• **What you are asked to do**: According to the music thread below, who produced Michael Kelsh's album Well Of Mercy?

The Good Rats - from their S/T debut
https://www.youtube.com/watch?v=J-mCsE4fhuM&frags=pl%2Cwn

The Standard - Swimmer
https://www.youtube.com/watch?v=kshmTeZy1Rc&frags=pl%2Cwn
(also their albums Albatross and Wire Post to Wire)

@boxer12 - Thanks for bringing this thread back to the surface. Agree with your David & David. Lived in Houston when Boomtown was getting some airplay. Talk about timely social commentary. Great song too.
ghosthouse
I bought David & David also when it came out. Love that album. Shame they didn't follow up with anything.
@boxer12
FWIW (you might already know)...one of the Davids (Baerwald) has some solo stuff that is worth checking out. The other David (Ricketts) has been musically active (as per Wikipedia) but more of a behind the scenes guy with some impressive production and co-writing credits to his name. You are right, however, no follow up to their excellent Boomtown album.

A great topic! I could name a few hundred, but off the top of my head:

- Julianna Raye: Something peculiar. An album of great pop songs produced by Jeff Lynne. Really cool.

- Michael Kelsh: Well Of Mercy. A great singer/songwriter, produced by Rodney Crowell.

- The Fraternal Order Of The All: Greetings From Planet Love. The group name and album title is a tip-off to the tongue-in-cheek nature of this incredible album. A really well done pastiche’ to the unintentionally laughable late-60’s Psychedelic period of Rock music. Expertly done by Andrew Gold.

• **Records shown**:
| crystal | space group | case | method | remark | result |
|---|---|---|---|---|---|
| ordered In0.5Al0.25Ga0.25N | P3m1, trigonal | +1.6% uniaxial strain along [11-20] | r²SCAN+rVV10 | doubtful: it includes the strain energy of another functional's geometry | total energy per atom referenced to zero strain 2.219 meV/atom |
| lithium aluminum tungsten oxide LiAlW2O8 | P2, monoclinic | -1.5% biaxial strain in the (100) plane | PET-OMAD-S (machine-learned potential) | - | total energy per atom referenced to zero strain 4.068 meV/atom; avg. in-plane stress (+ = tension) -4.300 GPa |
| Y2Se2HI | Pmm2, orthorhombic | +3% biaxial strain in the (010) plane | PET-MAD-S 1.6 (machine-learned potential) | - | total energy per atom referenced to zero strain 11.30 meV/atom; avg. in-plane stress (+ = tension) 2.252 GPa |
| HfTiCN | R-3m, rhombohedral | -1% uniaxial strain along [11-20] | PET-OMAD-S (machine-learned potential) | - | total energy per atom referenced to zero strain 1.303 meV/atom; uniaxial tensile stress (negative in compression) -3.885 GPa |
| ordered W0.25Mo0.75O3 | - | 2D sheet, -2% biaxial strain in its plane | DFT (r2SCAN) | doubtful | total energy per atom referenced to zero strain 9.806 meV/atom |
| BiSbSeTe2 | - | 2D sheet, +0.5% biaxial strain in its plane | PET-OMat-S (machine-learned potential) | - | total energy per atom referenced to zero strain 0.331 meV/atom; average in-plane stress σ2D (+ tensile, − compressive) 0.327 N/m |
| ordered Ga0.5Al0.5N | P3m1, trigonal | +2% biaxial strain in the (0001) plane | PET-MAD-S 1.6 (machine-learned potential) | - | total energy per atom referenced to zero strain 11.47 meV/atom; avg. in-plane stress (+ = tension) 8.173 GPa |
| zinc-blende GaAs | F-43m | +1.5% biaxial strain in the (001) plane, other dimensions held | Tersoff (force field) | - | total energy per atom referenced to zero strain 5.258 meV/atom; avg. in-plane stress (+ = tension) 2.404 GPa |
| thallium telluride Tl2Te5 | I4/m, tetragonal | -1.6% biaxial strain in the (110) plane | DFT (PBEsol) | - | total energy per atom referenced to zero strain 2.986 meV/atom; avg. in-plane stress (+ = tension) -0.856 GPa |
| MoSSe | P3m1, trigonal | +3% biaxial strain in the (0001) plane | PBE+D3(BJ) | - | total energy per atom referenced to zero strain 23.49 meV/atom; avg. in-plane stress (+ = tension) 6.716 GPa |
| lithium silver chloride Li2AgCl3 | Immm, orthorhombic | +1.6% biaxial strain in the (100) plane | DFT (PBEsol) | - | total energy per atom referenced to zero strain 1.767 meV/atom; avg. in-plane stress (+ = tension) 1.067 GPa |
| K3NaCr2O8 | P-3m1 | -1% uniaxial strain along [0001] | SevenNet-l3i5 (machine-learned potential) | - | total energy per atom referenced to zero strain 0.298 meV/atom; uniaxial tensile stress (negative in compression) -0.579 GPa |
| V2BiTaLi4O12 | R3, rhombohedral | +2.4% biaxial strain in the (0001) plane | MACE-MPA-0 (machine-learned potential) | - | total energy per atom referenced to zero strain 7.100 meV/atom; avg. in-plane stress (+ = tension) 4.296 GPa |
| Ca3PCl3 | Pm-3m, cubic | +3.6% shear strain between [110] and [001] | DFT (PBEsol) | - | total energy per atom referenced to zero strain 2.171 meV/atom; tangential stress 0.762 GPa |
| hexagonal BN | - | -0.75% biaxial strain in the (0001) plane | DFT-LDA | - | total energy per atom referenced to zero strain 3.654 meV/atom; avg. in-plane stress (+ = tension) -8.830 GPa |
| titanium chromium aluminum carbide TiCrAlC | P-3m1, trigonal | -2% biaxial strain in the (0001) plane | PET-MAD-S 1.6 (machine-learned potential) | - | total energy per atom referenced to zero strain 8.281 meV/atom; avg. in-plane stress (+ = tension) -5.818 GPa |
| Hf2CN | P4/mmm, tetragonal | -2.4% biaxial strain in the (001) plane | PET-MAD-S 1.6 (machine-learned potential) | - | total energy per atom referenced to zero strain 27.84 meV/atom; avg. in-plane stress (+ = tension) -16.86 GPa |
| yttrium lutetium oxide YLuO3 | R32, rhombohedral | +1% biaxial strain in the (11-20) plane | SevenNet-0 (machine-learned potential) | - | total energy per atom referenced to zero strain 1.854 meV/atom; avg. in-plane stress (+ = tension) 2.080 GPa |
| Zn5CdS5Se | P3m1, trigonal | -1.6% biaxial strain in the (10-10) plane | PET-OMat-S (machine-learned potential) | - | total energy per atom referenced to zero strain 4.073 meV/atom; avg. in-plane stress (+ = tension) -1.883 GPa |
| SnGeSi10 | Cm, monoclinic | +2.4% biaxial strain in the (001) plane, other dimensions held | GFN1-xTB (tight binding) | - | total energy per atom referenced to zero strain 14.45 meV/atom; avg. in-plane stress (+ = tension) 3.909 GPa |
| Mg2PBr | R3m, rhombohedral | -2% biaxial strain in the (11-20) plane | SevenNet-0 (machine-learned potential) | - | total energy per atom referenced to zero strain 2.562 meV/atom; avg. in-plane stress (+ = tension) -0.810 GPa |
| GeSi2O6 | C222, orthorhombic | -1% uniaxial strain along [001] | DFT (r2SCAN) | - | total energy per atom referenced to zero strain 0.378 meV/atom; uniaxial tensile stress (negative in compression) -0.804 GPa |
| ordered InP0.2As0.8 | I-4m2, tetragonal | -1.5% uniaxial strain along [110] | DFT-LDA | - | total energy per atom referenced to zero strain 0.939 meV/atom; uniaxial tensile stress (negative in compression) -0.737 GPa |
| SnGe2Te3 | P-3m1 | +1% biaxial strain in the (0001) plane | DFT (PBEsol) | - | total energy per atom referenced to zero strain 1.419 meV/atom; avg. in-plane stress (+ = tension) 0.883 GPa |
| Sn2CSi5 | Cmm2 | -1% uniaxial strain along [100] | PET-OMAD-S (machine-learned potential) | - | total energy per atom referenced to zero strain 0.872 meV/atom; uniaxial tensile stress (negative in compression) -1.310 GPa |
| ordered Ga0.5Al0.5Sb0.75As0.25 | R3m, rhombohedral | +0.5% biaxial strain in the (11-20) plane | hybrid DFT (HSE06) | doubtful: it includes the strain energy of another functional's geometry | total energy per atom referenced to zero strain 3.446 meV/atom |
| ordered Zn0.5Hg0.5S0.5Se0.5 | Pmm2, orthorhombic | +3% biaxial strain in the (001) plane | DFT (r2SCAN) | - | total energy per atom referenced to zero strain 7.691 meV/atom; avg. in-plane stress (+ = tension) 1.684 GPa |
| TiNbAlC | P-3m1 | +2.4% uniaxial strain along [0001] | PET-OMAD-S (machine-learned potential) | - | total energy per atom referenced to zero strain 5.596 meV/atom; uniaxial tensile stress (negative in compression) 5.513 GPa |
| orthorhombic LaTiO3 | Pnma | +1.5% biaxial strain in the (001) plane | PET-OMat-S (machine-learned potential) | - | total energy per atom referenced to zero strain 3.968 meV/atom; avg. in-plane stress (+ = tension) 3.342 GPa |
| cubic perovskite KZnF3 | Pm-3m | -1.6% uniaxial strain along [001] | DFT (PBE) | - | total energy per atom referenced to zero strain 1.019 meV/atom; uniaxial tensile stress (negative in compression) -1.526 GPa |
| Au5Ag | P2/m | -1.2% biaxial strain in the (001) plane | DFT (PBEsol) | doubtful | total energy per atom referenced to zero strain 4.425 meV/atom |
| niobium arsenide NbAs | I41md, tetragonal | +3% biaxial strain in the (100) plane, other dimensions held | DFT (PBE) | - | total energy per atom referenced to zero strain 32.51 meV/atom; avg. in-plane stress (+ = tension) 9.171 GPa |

• **Task result**: Rodney Crowell